On how many dates has this happened?

Posted
Google Major Histocompatibility Complex MHC

 

^^ :rolleyes: Sorry.

 

But this sounds like a case of something else going on with the poster.

Posted

I dance salsa, which involves getting close to a lot of different men, and have noticed that some men smell "right" and others don't. It's nothing to do with being unhygienic (although there are some men who smell bad because they need a good wash!). Sometimes a guy can be perfectly clean, smelling of soap powder or aftershave, but there's just something about his personal smell underneath all that which turns me off. Other guys might not look physically attractive to me at first glance, but they smell "right" when I get close to them. I vividly recall one guy who was short and balding; I wasn't visually attracted to him at all, but his smell made me feel safe and warm and comfortable. There have also been some other guys who were visually appealing but whose smell didn't really attract me; I felt more uncomfortable about being close to them rather than safe and warm. My boyfriend's smell makes me feel weak at the knees and sets my pulse racing. There's definitely something in all this "smell" stuff...

  • Author
Posted
On how many dates has this happened?

 

I never even get any dates in the first place, that's how bad it is. I've never experienced any woman show interest in me in real life.

Posted
I never even get any dates in the first place, that's how bad it is. I've never experienced any woman show interest in me in real life.

 

What I meant to ask is: From the online women attracted to you, how many dates have you gone on?

 

Among these women who liked your looks and personality, how many dates with them have you gone on?
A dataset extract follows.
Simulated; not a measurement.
{"formula": "Na2CeScSe4", "space_group": "P2/m", "property": "orbital make-up of the electronic states", "method": {"name": "r²SCAN+rVV10, with Löwdin's projections of the states", "program": "our DFT code", "known_error": "In our tests on 61 crystals, our DFT code and VASP agreed within 0.05 eV on a centre and 1 point on a share nine times in ten, but another choice of orbitals often changes a share by 10 to 60% of itself, and typically moves a centre by 0.1 eV, or by 0.3 for an early metal's d and 0.7 for a metal's p."}, "notes": ["Our DFT code projects the states on free atoms' orbitals, made orthogonal by Löwdin's method, and our own script averages over energy, so counts and shares are approximate.", "A shell's centre is the mean energy of the middle 80% of its filled states, over all its element's atoms, and its marks are the means around their 10% and 90% points. Its count includes its share of the bonds, so a formally empty shell has one too.", "The shares of the highest filled and the lowest empty state are means over any states that are degenerate with them. Those within 0.3 eV can differ, since a flatter band nearby can outweigh that state.", "The rest of the states lies in shells that aren't named, such as most elements' outer s, or in no orbital, as between the atoms. Most metals' empty p shells aren't projected on, so their neighbours' counts and shares take in part of that weight.", "The d shells of Ce and Sc are wide enough to take in part of the neighbours' states, so their weight in the filled states can be too high.", "These states are calculated without spin–orbit coupling, which would split Ce 4f and Se 4p.", "The remaining notes are on the crystal's structure and ground state.", "r²SCAN leaves the 4f electron of trivalent Ce at the Fermi level, which can make an insulator a metal. A partly filled 4f shell has several states in r²SCAN, and a calculation can end in one that is up to 0.1 eV per atom above the lowest.", "Beside the open 4f shell of trivalent Ce, Eu or Yb, the gap in r²SCAN+rVV10 usually opens at the 4f levels, and was 4 to 8 times too narrow in our tests on five oxides.", "r²SCAN+rVV10 can choose the wrong magnetic order, or give one to a crystal that really has none."], "caution": "The crystal's structure or ground state is in some doubt; see the notes after the results.", "values": {"filled_shells": {"Ce 5d": {"electrons_per_atom": 1.8, "centre_eV": null, "lower_mark_eV": null, "upper_mark_eV": -2.5}, "Ce 4f": {"electrons_per_atom": 1.2, "centre_eV": -0.32, "lower_mark_eV": -2.3, "upper_mark_eV": 0.0}, "Sc 3d": {"electrons_per_atom": 1.5, "centre_eV": null, "lower_mark_eV": null, "upper_mark_eV": -2.5}, "Se 4p": {"electrons_per_atom": 4.8, "centre_eV": -3.14, "lower_mark_eV": -4.4, "upper_mark_eV": -2.1}}, "shares_within_0.3_eV_of_the_valence_band_top_percent": {"Ce 4f": 98, "Sc 3d": 1}, "shares_within_0.3_eV_of_the_conduction_band_bottom_percent": {"Sc 3d": 59, "Ce 5d": 21, "Se 4p": 7, "Ce 4f": 6, "the rest": 7}, "shares_of_the_highest_filled_state_percent": {"Ce 4f": 100}, "shares_of_the_lowest_empty_state_percent": {"Sc 3d": 55, "Ce 5d": 30, "Se 4p": 8, "the rest": 7}, "other_spins_edge_below_the_valence_band_top_eV": 1.5, "other_spins_edge_above_the_conduction_band_bottom_eV": 0.06, "top_and_bottom_have_opposite_spins": false}, "structure": {"cell": {"a": 7.131, "b": 4.107, "c": 7.246, "beta": 109.02}, "sites": [["Na", "1a", 0, 0, 0], ["Na", "1e", 0.5, 0.5, 0], ["Ce", "1f", 0, 0.5, 0.5], ["Sc", "1g", 0.5, 0, 0.5], ["Se", "2m", 0.2654, 0, 0.7349], ["Se", "2n", 0.2759, 0.5, 0.2748]], "relaxed_in": "r²SCAN+rVV10", "starting_structure": "a calculated one from the Alexandria database"}, "ground_state": {"method": "r²SCAN+rVV10", "program": "our DFT code", "energy_above_hull_meV_per_atom": 31, "magnetic_order": "ferromagnetic", "kind_of_order_is_decided_in_this_method": false}, "notes_on_the_results": {"notes": ["Part of Ce 5d lies far down, among the s bands, which pull its lower mark down to −12.5 eV, and can pull its centre too, which comes out at −4.33 eV, so neither is given as a value.", "Part of Sc 3d lies far down, among the s bands, which pull its lower mark down to −8.5 eV, and can pull its centre too, which comes out at −3.37 eV, so neither is given as a value.", "Energies are from the valence-band top, and states are counted down to −12 eV, or −17 for Ce 5d, Sc 3d and Se 4p. A shell may have gaps between its marks, so its centre is a mean and needn't be a level. Weight in a distant band can pull a mark far out, and the centre too.", "The remaining notes are on the crystal's structure and ground state.", "The magnetic order is undecided, since the lowest states are too close to rank with confidence.", "The gap depends on the order: in r²SCAN+rVV10 and on the same k-points, another state, with opposed spins and no net moment, has a gap that is 0.07 eV wider."]}, "run_times": {"this_property": ["Our DFT code, r²SCAN+rVV10 single point with density of states (8 atoms, 175 k-points, 1,008-point k-mesh for the density of states, spin-polarised): 1.9 min on 16 vCPUs (Intel Xeon)."]}}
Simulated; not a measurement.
{"formula": "ErAu", "space_group": "Pm-3m", "property": "relaxed structure and ground state", "method": {"name": "vdW-DF-cx", "program": "VASP 6.6.1", "in_general": "The crystal is relaxed with density functional theory in VASP, a plane-wave PAW code, using vdW-DF-cx, a nonlocal van der Waals functional, with spin. DFT starts from a learned potential's guess (PET-MAD or PET-OMat) where that lies near the starting structure, and from the starting structure too where the guess goes far. A few collinear magnetic orders are tried wherever a moment survives, and the relaxation keeps the starting symmetry unless such an order lowers it. All this is at 0 K, for perfectly ordered crystals, without zero-point energy, spin–orbit coupling or a Hubbard U. VASP gives the energies, forces and stresses, and our own optimiser moves the atoms and the cell, with the stress corrected for the finite cutoff.", "caveats": ["Holding 4f in the core can leave false steps in formation energy against La and Lu, which keep it in the valence. We haven't measured them in vdW-DF-cx. A frozen 4f shell overstates the lanthanides' contraction. In our r²SCAN tests against measured cells, insulators' volumes were typically 2% too large with Pr or Nd and 1 to 2% too small with Dy to Tm, against 0.5% too large with Y, La or Lu.", "Our PAW files hold the 4f electrons of Er in the core, as those of a trivalent ion, so its 4f moments and levels are left out unless a method treats that shell by name."]}, "notes": ["Er is calculated as trivalent, with its 4f electrons held in the core, so their moment and levels are left out.", "Holding 4f in the core can leave false steps in formation energy against La and Lu, which keep it in the valence. We haven't measured them in vdW-DF-cx. A frozen 4f shell overstates the lanthanides' contraction. In our r²SCAN tests against measured cells, insulators' volumes were typically 2% too large with Pr or Nd and 1 to 2% too small with Dy to Tm, against 0.5% too large with Y, La or Lu."], "values": {"volume_Å3_per_atom": 21.69, "density_g_per_cm3": 13.94, "formation_energy_eV_per_atom": -0.916, "band_gap_eV": 0.0, "magnetic_order_without_4f_moments": "none"}, "structure": {"cell": {"a": 3.514}, "sites": [["Er", "1a", 0, 0, 0], ["Au", "1b", 0.5, 0.5, 0.5]], "relaxed_in": "vdW-DF-cx", "starting_structure": "a measured one from the Crystallography Open Database", "before_relaxation": {"space_group": "Pm-3m", "cell": {"a": 3.535}, "sites": [["Er", "1a", 0, 0, 0], ["Au", "1b", 0.5, 0.5, 0.5]]}}, "measured": ["Measured at an unlisted temperature: a = 3.535 Å (McMasters et al., Journal of the Less Common Metals, 1971; COD 1510124). The relaxed volume is 1.8% smaller."], "notes_on_the_results": {"notes": ["Relaxed ErAu: space group Pm-3m, 2 atoms in the primitive cell, 21.69 Å³ per atom, 13.94 g/cm³", "Neighbours: Er has 8 Au at 3.04 Å and 6 Er at 3.51 Å. Au has 8 Er at 3.04 Å and 6 Au at 3.51 Å.", "Formation energy: −0.916 eV per atom, from hcp Er (space group P6_3/mmc) and fcc Au (space group Fm-3m).", "Magnetism: no moments. No lower state came from starting with parallel or opposed spins. Er's 4f moment is left out, since its 4f electrons are held in the core.", "Band gap (vdW-DF-cx): none, so it is a metal. The density of states at the Fermi level, averaged over about 0.1 eV, is 0.48 per eV per atom."]}, "run_times": {"this_calculation": ["VASP, vdW-DF-cx single point, 7 runs (light settings): from 13 s (2 atoms, 1,024 k-points) to 61 s (4 atoms, 512 k-points, spin-polarised) on 16 vCPUs, summing to 3.8 min.", "The learned potential PET-OMat, finite-difference Hessian to precondition DFT's relaxation, 2 runs (2 atoms): 10 to 12 s each on 4 vCPUs (Intel Xeon).", "VASP, vdW-DF-cx relaxation, 2 runs (2 atoms, 3 steps): 33 s (11×11×11 k-mesh) and 47 s (2,916 k-points) on 16 vCPUs (Intel Xeon).", "VASP, vdW-DF-cx single point with band energies (2 atoms, 11×11×11 k-mesh, bands at 118 k-points): 26 s on 16 vCPUs (AMD EPYC).", "Together these used 90 vCPU-minutes."]}}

How many have you said "Let's meet up" or "Fancy going to the cinema?"

 

That is my question. Sorry I was confusing.

  • Author
Posted

Haven't gone on any.

Posted

How did your rejections take place?

Posted (edited)
Haven't gone on any.

 

So this is conjecture.

 

You theorize your pheromones are faulty and you can't attract women.

 

Yet online, they are attracted.

The next step would be meeting with the women. You don't however.

Why?

If you don't interact with them, and instead fall back into blaming pheromones for lack of womanly attention, you're not taking responsibility for your part in where you find yourself (womanless).

Edited by Dorie
Posted

It's probably one of many things that attract someone to you. Plus I don't think your smell could possibly be off to every woman.

  • Author
Posted
So this is conjecture.

 

You theorize your pheromones are faulty and you can't attract women.

 

Yet online, they are attracted.

The next step would be meeting with the women. You don't however.

Why?

If you don't interact with them, and instead fall back into blaming pheromones for lack of womanly attention, you're not taking responsibility for your part in where you find yourself (womanless).

 

You don't understand.

Posted

I think I know.

Posted

I roll around in baked beans and cole slaw. Dogs love my smell.

 

Women, however, aren't too impressed.

Posted (edited)

I can say that I have found different guys attractive but have never wanted anything to develop with a guy whose smell I didn't like. I did go out with a guy once who I found attractive on several levels but then when we were close his smell was unpleasant. I think he washed and stuff but either it wasn't often enough or not well enough because it still it wasn't nice. I couldn't continue with him. Now I pay a lot of attention to how a guy smells and find a lot of guys are not for me. They just don't pay enough attention to washing and brushing teeth. It's a real problem, believe me. :mad:

 

And yes, it is possible that, on meeting, a guy just wouldn't smell right, but I wouldn't get hung up on it. It would be the same for every guy and for each woman that dislikes a guy's smell, there's probably another who'd find it really sexy! It's a basic chemistry thing and we are probably designed to sort through prospective partners on that basic level. Just make sure you keep body and teeth clean as that alone makes a huge difference.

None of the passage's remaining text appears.